Briefly it is the defendant's contention that its low-bed trailer, as used, was road building equipment being operated or drawn within the meaning of N.J.S.A. 39:4-30 to a construction site and therefore it was proper to use "intransit" plates on such trailer. More specifically defendant argues that because its low-bed trailer was being used to transport a "Back Hoe," the trailer itself must be considered road building equipment. As a corollary, defendant also argues that the provisions of N.J.S.A. 39:3-84 (fixing the maximum dimensions and weight for trailers) do not apply to vehicles displaying an "in-transit" license issued under N.J.S.A. 39:4-30.

Defendant's use of "in-transit" plates on its trailer was improper and a violation of N.J.S.A. 39:4-30 (as well as a violation of N.J.S.A. 39:4-26). The history of the legislation involved, as well as its specific provisions, demonstrates that when road building equipment such as a "Back Hoe" is moved along or across a public road or highway on a trailer, such trailer must be registered, and permits obtained in accordance with N.J.S.A. 39:4-26. If, however, the equipment is of such a design that it can be operated or drawn along or across public roads and highways, "temporary" or "in-transit" registration plates may be obtained for it and placed on such equipment while it is moving to and from the location of any type of construction.

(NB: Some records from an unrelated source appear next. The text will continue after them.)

crystal	space group	case	theory	remark	result
SiZr3O8	I-42m	Cl on O's site, in the growth that favours it most	ML-r2SCAN with HSE06 band edges	further charges may be stable	defect formation energy with EF halfway between the VBM and CBM 0.89 eV
Sm2OS2(10-2) surface	P21/c	-	an ML model of the study of adsorption in HSE06+D4 (starting from r2SCAN's structures)	-	HSE06-D4 adsorption energy of OH 0.75 eV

Learned estimates of DFT results for possibly hypothetical materials (not calculations):

amorphous Ca0.65Ge0.21Si0.14 alloy by ML-r²SCAN+D3 (remark: a learned potential made the glass) → formation energy per atom -1.3 eV per atom
ZrHf2C3 [Immm] by ML-r²SCAN, quasi-harmonic to first order → average linear CTE at room temperature (r2SCAN) 6 ×10⁻⁶ K⁻¹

Thus it is seen that N.J.S.A. 39:4-26 and 39:4-30, while in pari materia , relate to different methods of moving

[68 NJSuper Page 280]

such equipment. It seems clear that the 1941 amendment (P.L. 1941, c. 257) which added the "temporary" or "intransit" registration provision to the statute was evolved as a result of the improvement in the design of such equipment making it movable without the necessity of loading it on a trailer. The statement attached to P.L. 1941, c. 257, so indicates. It reads as follows:

"To authorize the commissioner of motor vehicles to register and permit the operation of any road building machinery, traction engine, vehicle or other apparatus and machinery, between the place where they are kept or garaged, to the location of the site of the contract."

If defendant's argument that there is no rational basis for distinguishing between a situation where a piece of equipment is carried on a trailer and where it is operated or drawn on its own wheels were valid, and that a trailer carrying a "Back Hoe" may use the "in-transit" registration plates, it would mean that to all effects and purposes N.J.S.A. 39:4-26 had been impliedly repealed, save where the road building machinery, etc., was not being moved to and from the location of any type of construction.

Since defendant's argument against its conviction of improper use of "in-transit" plates in violation of N.J.S.A. 39:4-30 fails, its conviction of operating a trailer "over legal dimensions" without a special permit contrary to N.J.S.A. 39:3-84 also must stand.